Mr Swan said the government would update its forecasts before the end of the year, when it releases its mid-year budget review.
He said revenues will have been affected by the significant hit to the share market and confidence from recent events in the global economy.
"The failure of the Europeans to sort out the sovereign debt crisis ... has been impacting on the global economy for some time now," Mr Swan said.
"We need these matters sorted out as quickly as possible."
There was another twist in the Greek debt crisis yesterday with its Prime Minister George Papandreou now abandoning his plan to put a European rescue deal to a referendum, and an idea that rocked financial markets earlier in the week.
Local and regional share markets were stronger today.
Prime Minister Julia Gillard, in the French resort city of Cannes for the G20 summit, received strong backing from world leaders for bolstering the resources of the International Monetary Fund (IMF) to shore up the uncertain global economy.

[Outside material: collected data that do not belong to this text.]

Relaxed structures: Cd2SnSe3S

The Cd and Sn atoms of Cd2SnSe3S were arranged in different patterns on the sites that they share. All patterns used one cell of 14 atoms with 6 of these sites, and the atoms and the lattice relaxed.

Cd2SnSe3S (Cm), Cm order with 67% unlike pairs, relaxed in HSE06 (VASP):
{"group": "Cm", "cell": {"a": 8.688, "b": 8.576, "c": 7.007, "beta": 127.5}, "sites": [["Cd", "4b", 0.2538, 0.2469, 0.9956], ["S", "2a", 0.1358, 0, 0.7361], ["Se", "2a", 0.1175, 0.5, 0.7184], ["Se", "4b", 0.1414, 0.2555, 0.274], ["Sn", "2a", 0.2543, 0, 0.5023]]}

Cd2SnSe3S (Cm), Cm order with 67% unlike pairs, relaxed in PBEsol (VASP):
{"group": "Cm", "cell": {"a": 8.464, "b": 8.344, "c": 6.939, "beta": 126.88}, "sites": [["Cd", "4b", 0.2543, 0.2465, 0.996], ["S", "2a", 0.1206, 0, 0.7288], ["Se", "2a", 0.1254, 0.5, 0.7128], ["Se", "4b", 0.1449, 0.2675, 0.2801], ["Sn", "2a", 0.2536, 0, 0.502]]}

Cd2SnSe3S (Cm), Cm order with 67% unlike pairs, relaxed in r2SCAN (VASP):
{"group": "Cm", "cell": {"a": 8.622, "b": 8.52, "c": 7.001, "beta": 127.37}, "sites": [["Cd", "4b", 0.2539, 0.2463, 0.9956], ["S", "2a", 0.1294, 0, 0.7322], ["Se", "2a", 0.1206, 0.5, 0.7175], ["Se", "4b", 0.1432, 0.2595, 0.2764], ["Sn", "2a", 0.2538, 0, 0.502]]}

Cd2SnSe3S (Cc), relaxed in PBEsol (VASP):
{"group": "Cc", "cell": {"a": 11.838, "b": 8.044, "c": 8.098, "beta": 91.0}, "sites": [["Cd", "4a", 0.019, 0.0073, 0.9974], ["Cd", "4a", 0.2574, 0.2139, 0.258], ["S", "4a", 0.3825, 0.2431, 0.518], ["Se", "4a", 0.1388, 0.4895, 0.7599], ["Se", "4a", 0.1477, 0.0583, 0.7489], ["Se", "4a", 0.37, 0.2544, 0.9758], ["Sn", "4a", 0.496, 0.0028, 0.0053]]}

Cd2SnSe3S (Cc), relaxed in r2SCAN (VASP):
{"group": "Cc", "cell": {"a": 12.132, "b": 8.143, "c": 8.159, "beta": 90.77}, "sites": [["Cd", "4a", 0.2601, 0.2916, 0.2413], ["Cd", "4a", 0.4993, 0.4922, 0.5018], ["S", "4a", 0.1326, 0.2596, 0.987], ["Se", "4a", 0.1437, 0.2485, 0.5181], ["Se", "4a", 0.3736, 0.4452, 0.7513], ["Se", "4a", 0.3843, 0.002, 0.7419], ["Sn", "4a", 0.022, 0.4978, 0.4953]]}

Cd2SnSe3S (Cm), Cm order with 50% unlike pairs, relaxed in HSE06 (VASP):
{"group": "Cm", "cell": {"a": 11.908, "b": 8.125, "c": 8.271, "beta": 90.71}, "sites": [["Cd", "2a", 0.0068, 0.5, 0.2295], ["Cd", "2a", 0.0075, 0, 0.7564], ["Cd", "4b", 0.2743, 0.2473, 0.9974], ["S", "2a", 0.374, 0.5, 0.4904], ["S", "2a", 0.3965, 0, 0.976], ["Se", "2a", 0.3857, 0, 0.5186], ["Se", "2a", 0.4064, 0.5, 0.0297], ["Se", "4b", 0.127, 0.2767, 0.7417], ["Se", "4b", 0.1274, 0.2241, 0.2497], ["Sn", "4b", 0.2484, 0.2532, 0.4975]]}

Cd2SnSe3S (Cm), Cm order with 50% unlike pairs, relaxed in PBEsol (VASP):
{"group": "Cm", "cell": {"a": 11.45, "b": 8.072, "c": 8.142, "beta": 90.63}, "sites": [["Cd", "2a", 0.0074, 0.5, 0.2301], ["Cd", "2a", 0.0081, 0, 0.7563], ["Cd", "4b", 0.2723, 0.2461, 0.9975], ["S", "2a", 0.3833, 0.5, 0.4822], ["S", "2a", 0.4005, 0, 0.9663], ["Se", "2a", 0.3957, 0, 0.5282], ["Se", "2a", 0.4093, 0.5, 0.039], ["Se", "4b", 0.1201, 0.2142, 0.2474], ["Se", "4b", 0.1204, 0.2855, 0.7438], ["Sn", "4b", 0.2506, 0.2528, 0.4968]]}

Cd2SnSe3S (Cm), Cm order with 50% unlike pairs, relaxed in r2SCAN (VASP):
{"group": "Cm", "cell": {"a": 11.779, "b": 8.14, "c": 8.246, "beta": 90.51}, "sites": [["Cd", "2a", 0.007, 0.5, 0.2283], ["Cd", "2a", 0.0071, 0, 0.7569], ["Cd", "4b", 0.2736, 0.2464, 0.9972], ["S", "2a", 0.3773, 0.5, 0.4881], ["S", "2a", 0.398, 0, 0.9717], ["Se", "2a", 0.3888, 0, 0.5203], ["Se", "2a", 0.4063, 0.5, 0.0332], ["Se", "4b", 0.125, 0.2786, 0.7428], ["Se", "4b", 0.1253, 0.2217, 0.2499], ["Sn", "4b", 0.2493, 0.2532, 0.4975]]}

She was also confident that the G20 would come up with an action plan for Europe.
"If we don't stabilise the global economy and get it back on the path of growth that will cost jobs," she said, adding that while the Australian economy is strong and resilient, it is not immune from the global economic circumstances.
Back in Melbourne, Opposition Leader Tony Abbott said while the coalition supported the IMF, he reiterated Australia must not get involved in the eurozone bailout unless Europe does all it can to get its own house in order.
"To the Australian public it's going to look like Australia is putting up $5 billion more so that Greeks can keep retiring at 50," he told reporters.